I remembered a Chinese saying: “if you can pick it up then you can put it down.” And I always thought that was probably one of the most dignifying things a person could do.
When I was young, I have always been proud of myself for never giving up. But the older I got, the more I realized it is way harder to let go.
If that year, I had the gut to let him go early, I wouldn’t be so hateful towards him in the end. I no longer loved him. And probably did he me. But I didn’t hate him and that was the problem. I was young and didn’t learn to let go. I was told love was for forever and I believed it. Probably so did he.
We were together for way longer than we should. We stayed because of the memories, instead of the moments. I got annoyed at him. He got annoyed at me. We snapped a little here and there, but we never fought big.

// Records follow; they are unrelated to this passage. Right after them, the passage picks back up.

First-principles data

1. Mg6 N9 Sb2 Ta1 (C2/m): r2SCAN meta-GGA mass density 6.05 g/cc, signed distance to the hull of all other phases (positive above) 17 meV per atom, cohesive energy 4.47 eV/atom
2. Fe1 Ga6 Ru1 (Cmmm): HSE06 hybrid DFT calculated direct band gap 1.27 eV
3. AgSnSbTe3 (P3m1), (01-12) surface: r2SCAN meta-GGA surface energy per unit area 0.2 J/m²
4. Cr3 N4 (P-3m1): r2SCAN meta-GGA largest local moment 2.10 μ_B, magnetization 0.00 T, unsigned degree of spin polarisation at E_F 0.00 %, lowest energy among non-FM spin configurations, referenced to FM -262 meV per magnetic atom
5. Ir1 O6 Sb1 Sr2 (P2_1/c): r2SCAN meta-GGA ΔE_f -2.1 eV/atom
6. Rh2Mo3O12 (R-3): r2SCAN+U mass density 3.98 g/cc, signed distance to the hull of all other phases (positive above) 30 meV per atom
7. Y6Mg5Si4 (Immm), (112) surface: r2SCAN meta-GGA vacuum work function 3.6 eV
8. As24 Eu1 Ge16 P8 Zn15 (P1): r2SCAN meta-GGA volume per atom 22 Å³/atom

So we still stayed together, because who would break up over milk cap not closed probably?
My family got some serious issues and I was upset and stressed. I was looking for him for some support but he turned me away. He basically told me to deal with it myself. Then, we broke up.
I finally did it, but you know what? I would have rather broken up over the milkcap not closed than over my heart breaking into pieces over the feeling of betrayal. I would have taken all those years back. I didn’t regret the relationship, I regretted not letting go. I picked up the relationship easily, but I didn’t have the gut to “put it down”. And it will always stay with me as a lesson from the young naive days.